Prove there exists $l \geq 1$ such that $t^l M$ is free as a $\mathbb{C}[[t]]$-module

Question

Problem: Let $M$ be a finitely generated $\mathbb{C}[[t]]$-module. Prove that there exists a $l \geq 1$ such that $t^l M$ is free as a $\mathbb{C}[[t]]$-module.

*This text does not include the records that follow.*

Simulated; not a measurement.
{"formula": "Na2MgZrS4", "space_group": "P2/m", "property": "refractive index and optical absorption", "method": {"name": "r²SCAN by independent particles, moved to HSE06's gap, without excitons, local fields, phonons or spin–orbit coupling", "program": "dft", "known_error": "In our tests on 54 crystals with direct gaps over 1.2 eV, it missed the refractive index measured below the gap by 3% on average, while Abbe numbers were about a quarter too high, and absorption near the edge was often only half the measured."}, "notes": ["The onsets share the error of HSE06's gap. In our tests on 150 semiconductors to which it gave 1 to 4 eV, HSE06 missed the measured gap by 0.3 eV on average, and was up to about 1 eV too narrow in ionic ones.", "The remaining notes are on the crystal's structure and ground state.", "The gap in r²SCAN is typically 20 to 30% too narrow, by our tests."], "caution": "Some of these results are doubtful; see the notes after them.", "structure": {"cell": {"a": 6.511, "b": 3.772, "c": 6.908, "beta": 108.27}, "sites": [["Na", "1a", 0, 0, 0], ["Na", "1e", 0.5, 0.5, 0], ["Mg", "1f", 0, 0.5, 0.5], ["Zr", "1g", 0.5, 0, 0.5], ["S", "2m", 0.2439, 0, 0.7147], ["S", "2n", 0.2657, 0.5, 0.2794]], "relaxed_in": "r²SCAN", "starting_structure": "a calculated one from the Alexandria database"}, "values": {"refractive_index_at_long_wavelengths": 2.38, "electronic_permittivity": 5.68, "refractive_index_at_589_nm": 2.65, "refractive_index_at_589_nm_by_polarisation": {"at 33° from c": 2.4, "at 15° from a": 2.68, "along b": 2.84}, "birefringence_at_long_wavelengths": 0.201, "birefringence_at_589_nm": 0.445, "abbe_number": null, "onset_of_direct_absorption_at_1_per_μm_eV": 2.09, "onset_above_band_gap_eV": 0.1, "onset_of_direct_absorption_at_10_per_μm_eV": 3.32, "direct_absorption_at_589_nm_per_μm": 1.1, "efficiency_of_an_ideal_solar_cell_0.5_μm_thick_by_direct_absorption_percent": 18.4}, "ground_state": {"method": "r²SCAN", "program": "dft", "energy_above_hull_meV_per_atom": 11, "magnetic_order": "none"}, "notes_on_the_results": {"notes": ["Every transition is moved up by 0.55 eV, which makes the least direct gap 1.99 eV, as in HSE06. That is also its band gap.", "The transition across r²SCAN's least direct gap, at Γ, is weak: its Kane energy 2|p|²/m is 0.40 eV, as a mean over polarisations. That is summed over the 2 transitions within about 0.03 eV of the lowest. The first transition at that point whose mean Kane energy is 1 eV or more lies 1.34 eV higher.", "Some polarisation reaches 1 per μm at 2.04 eV, and at 3.28 eV all of them do, a spread of 1.24 eV. The first polarisation lies along b and the last at 25° from c, 90° apart.", "Up to 9 eV, the mean ε₂, smoothed by 0.1 eV, has peaks of 0.80 at 2.4 eV, 8.8 at 3.7 eV and 7.4 at 7.9 eV.", "Light of 589 nm lies above the direct gap, so the index there is the real part of a complex one, which we haven't tested and which can change fast with the wavelength. The mean index rises by 0.0400 from 656 to 486 nm, for an Abbe number of 41.2, which doesn't count, since the crystal absorbs at or near those wavelengths.", "Sunlight (AM1.5G) offers 14.7 mA/cm² above the band gap of 1.99 eV, of which a film 500 nm thick on a mirror, with no reflection at its front, absorbs 11.9. With only the radiative loss of a perfect absorber with that gap, a film's efficiency would be 18.4%."]}, "run_times": {"this_property": ["HSE06 single point with band energies (8 atoms, 96 k-points, bands at 1 k-point): 16 s on 16 vCPUs (Intel Xeon).", "r²SCAN single point with independent-particle optics (8 atoms, 96 k-points, 69 bands, k·p interpolation between the k-points): 39 s on 4 vCPUs (Intel Xeon).", "r²SCAN single point with independent-particle optics (8 atoms, 96 k-points, 1 k-point for the optics, 17 empty bands): 13 s on 4 vCPUs (Intel Xeon).", "Together these used 7.7 vCPU-minutes."]}}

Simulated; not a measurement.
{"formula": "Mg6ZnSb", "space_group": "Amm2", "property": "plasma frequency and Fermi velocity", "method": {"name": "r²SCAN", "program": "The DFT code and BoltzTraP2 26.3.1", "known_error": "In our tests on 28 metals, its plasma frequencies missed the measured ones by 13% in the median and were mostly too high, most of all in the magnets Fe and FeSn, at 1.7 and 2.6 times the measured."}, "notes": ["BoltzTraP2 interpolated the bands from 520 irreducible k-points. The sums over the Fermi surface are at 300 K, without spin–orbit coupling. The plasma frequency is Drude's, unscreened. All electrons are taken to have one mean free path λ, which isn't calculated. Correlations that make electrons heavier are left out."], "caution": "The crystal's structure or ground state is in some doubt; see the notes after the results.", "values": {"plasma_frequency_eV": 4.51, "rms_fermi_velocity_1e5_m_per_s": 7.36, "resistivity_times_mean_free_path_1e-16_ohm_m2": 18.8, "lowest_plasma_frequency_eV": 3.77, "highest_plasma_frequency_eV": 5.11, "resistivity_times_mean_free_path_along_best_axis_1e-16_ohm_m2": 15.1, "resistivity_times_mean_free_path_along_worst_axis_1e-16_ohm_m2": 25.4}, "structure": {"cell": {"a": 5.147, "b": 6.131, "c": 10.945}, "sites": [["Mg", "2a", 0, 0, 0], ["Mg", "2b", 0.5, 0, 0.1711], ["Mg", "4d", 0, 0.2508, 0.2463], ["Mg", "4e", 0.5, 0.243, 0.4277], ["Zn", "2a", 0, 0, 0.4662], ["Sb", "2b", 0.5, 0, 0.678]], "relaxed_in": "r²SCAN", "starting_structure": "a calculated one from the Alexandria database"}, "ground_state": {"method": "r²SCAN", "program": "dft", "energy_above_hull_meV_per_atom": 141, "magnetic_order": "none"}, "notes_on_the_results": {"notes": ["The plasma frequency is 5.11 eV along a, 4.54 along c and 3.77 along b, with a root mean square of 4.51. On their own k-mesh, these sums have 0.31 states per eV and atom at the Fermi level.", "The resistivity times λ is 15.1 × 10⁻¹⁶ Ω m² along a, 18.5 along c and 25.4 along b, with a harmonic mean of 18.8.", "The remaining notes are on the crystal's structure and ground state.", "Learned potentials relaxed some other structures of this formula and put them higher, and DFT didn't calculate them, so one may still be lower."]}, "run_times": {"this_property": ["r²SCAN single point with band energies (8 atoms, 256 k-points, bands at 83 k-points): 22 s on 4 vCPUs (AMD EPYC).", "r²SCAN single point with band energies, 4 runs (8 atoms, 256 k-points): from 10 s (bands at 204 k-points) to 17 s (bands at 320 k-points) on 16 vCPUs (AMD EPYC), summing to 56 s.", "BoltzTraP2, band interpolation and Boltzmann transport, 3 runs (8 atoms, 6 bands): from 11 s (520 irreducible k-points) to 12 s (204 irreducible k-points) on 4 vCPUs (Intel Xeon), summing to 35 s.", "Together these used 19 vCPU-minutes."]}}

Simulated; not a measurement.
{"formula": "Li3Ce2AgS6", "space_group": "C2/m", "property": "band gap", "method": {"name": "HSE06, without phonons or spin–orbit coupling, but for the values that name the coupling", "program": "dft", "known_error": "In our three tests on gaps that end in an empty f level, HSE06 without spin–orbit coupling lay 0 to 1.1 eV above the measured optical gap."}, "notes": ["The change that spin–orbit coupling makes to the gap is from HSE06 made self-consistent with it.", "Coordinates of k are in the reciprocal axes of the conventional cell.", "The remaining notes are on the crystal's structure and ground state.", "r²SCAN leaves the 4f electron of trivalent Ce at the Fermi level, which can make an insulator a metal. A partly filled 4f shell has several states in r²SCAN, and a calculation can end in one that is up to 0.1 eV per atom above the lowest."], "caution": "The crystal's structure or ground state is in some doubt; see the notes after the results.", "values": {"band_gap_eV": 1.14, "gap_type": "direct", "valence_top_at": "zone-boundary point k = (0.5, 0.5, 0)", "conduction_bottom_at": "zone-boundary point k = (0.5, 0.5, 0)", "least_direct_gap_eV": 1.14, "band_gap_with_spin_orbit_eV": 1.02, "least_direct_gap_with_spin_orbit_eV": 1.02}, "structure": {"cell": {"a": 16.544, "b": 3.998, "c": 7.593, "beta": 104.33}, "sites": [["Li", "2a", 0, 0, 0], ["Li", "4i", 0.3377, 0, 0.678], ["Ag", "2c", 0, 0, 0.5], ["Ce", "4i", 0.3461, 0, 0.1936], ["S", "4i", 0.1687, 0, 0.0693], ["S", "4i", 0.1708, 0, 0.5767], ["S", "4i", 0.4943, 0, 0.7541]], "relaxed_in": "r²SCAN", "starting_structure": "a calculated one from the Alexandria database"}, "ground_state": {"method": "r²SCAN", "program": "dft", "energy_above_hull_meV_per_atom": 37, "band_gap_eV": 0.36, "magnetic_order": "none"}, "notes_on_the_results": {"notes": ["The remaining notes are on the crystal's structure and ground state.", "Its Ce comes out tetravalent, with no moment, which is doubtful in a compound without N, O, F or Cl: in our tests Ce was trivalent in all 30 such compounds that had a gap and a measured structure, though most of their formulas ask for that. So the real crystal, if it exists, may have moments on Ce, and then a narrower gap or none, whatever the method's usual error."]}, "run_times": {"this_property": ["HSE06 single point with band energies, 3 runs (12 atoms): from 54 s (30 k-points, bands at 7 k-points) to 4.4 min (80 k-points, bands at 6 k-points) on 16 vCPUs, summing to 7.0 min.", "r²SCAN+SOC single point with band energies (12 atoms, 60 k-points, with a search for the band edges over many further k-points): 8 s on 16 vCPUs (AMD EPYC).", "HSE06+SOC single point (12 atoms, 48 k-points): 13 min on 16 vCPUs (Intel Xeon).", "Together these used 5.4 vCPU-hours."]}}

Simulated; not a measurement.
{"formula": "La2OS2", "space_group": "Pnma", "property": "band gap", "method": {"name": "HSE06, without phonons or spin–orbit coupling, but for the values that name the coupling", "program": "dft", "known_error": "In our tests on 150 semiconductors to which it gave 1 to 4 eV, HSE06 missed the measured gap by 0.3 eV on average, and was up to about 1 eV too narrow in ionic ones."}, "caution": "The crystal's structure or ground state is in some doubt; see the notes after the results.", "structure": {"cell": {"a": 15.997, "b": 4.084, "c": 7.143}, "sites": [["La", "4c", 0.039, 0.25, 0.2082], ["La", "4c", 0.1727, 0.25, 0.7582], ["O", "4c", 0.0329, 0.25, 0.8665], ["S", "4c", 0.3261, 0.25, 0.5415], ["S", "4c", 0.3936, 0.25, 0.0137]], "relaxed_in": "r²SCAN", "starting_structure": "a calculated one from the Materials Project"}, "values": {"band_gap_eV": 3.08, "gap_type": "direct", "valence_top_at": "Γ", "conduction_bottom_at": "Γ", "least_direct_gap_eV": 3.08, "band_gap_with_spin_orbit_eV": 3.07}, "ground_state": {"method": "r²SCAN", "program": "dft", "energy_above_hull_meV_per_atom": 8, "band_gap_eV": 2.54, "magnetic_order": "none"}, "notes_on_the_results": {"notes": ["The gap with spin–orbit coupling is HSE06's, less the 0.01 eV that the coupling takes from the gap in r²SCAN on this structure.", "The remaining notes are on the crystal's structure and ground state.", "The crystal lies 8 meV per atom above another structure of this formula, one from the Materials Project in space group P2_1/c."]}, "run_times": {"this_property": ["HSE06 single point with band energies (20 atoms, 24 k-points, bands at 3 k-points): 34 s on 32 vCPUs (AMD EPYC).", "r²SCAN+SOC single point with band energies (20 atoms, 24 k-points, with a search for the band edges over many further k-points): 25 s on 16 vCPUs (AMD EPYC).", "Together these used 25 vCPU-minutes.", "Of these, the runs added for a study of the band edges with spin–orbit coupling (methods run: r²SCAN+SOC) used 6.7 vCPU-minutes.", "A calculation may also rest on runs that weren't added for it."]}}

Attempt: I let $B = \left\{m_1, \ldots, m_n \right\}$ generate $M$. Let $$l = \text{min} \left\{ v(m_i) \mid 1 \leq i \leq n \right\}$$ where $v$ is the valuation function, i.e. $$ v(\sum_{i=0}^{\infty} a_i t^{i} ) = \text{min} \left\{i \mid a_i \neq 0 \right\}. $$

I wanted to prove that $t^l M$ is free. But I think this is kind of obvious if $M$ is finitely generated? I would just take as basis $\left\{ t^l m_1, \ldots, t^l m_n \right\}$.

Help is appreciated!

Answer 1

Your attempt is meaningless since $v(m_i)$ is not defined (the $m_i$ are not elements of $\mathbb{C}[[t]]$), and even if it were meaningful I don't know why you would think $t^lM$ is free for that particular value of $l$. Instead, I would suggest you use the classification of finitely generated modules over a PID.

More details are hidden below.

The torsion submodule of $M$ is annihilated by $t^l$ for some $l$. So, for that value of $l$, $t^lM$ is a finitely generated torsion-free module. Since $\mathbb{C}[[t]]$ is a PID, this implies it is free.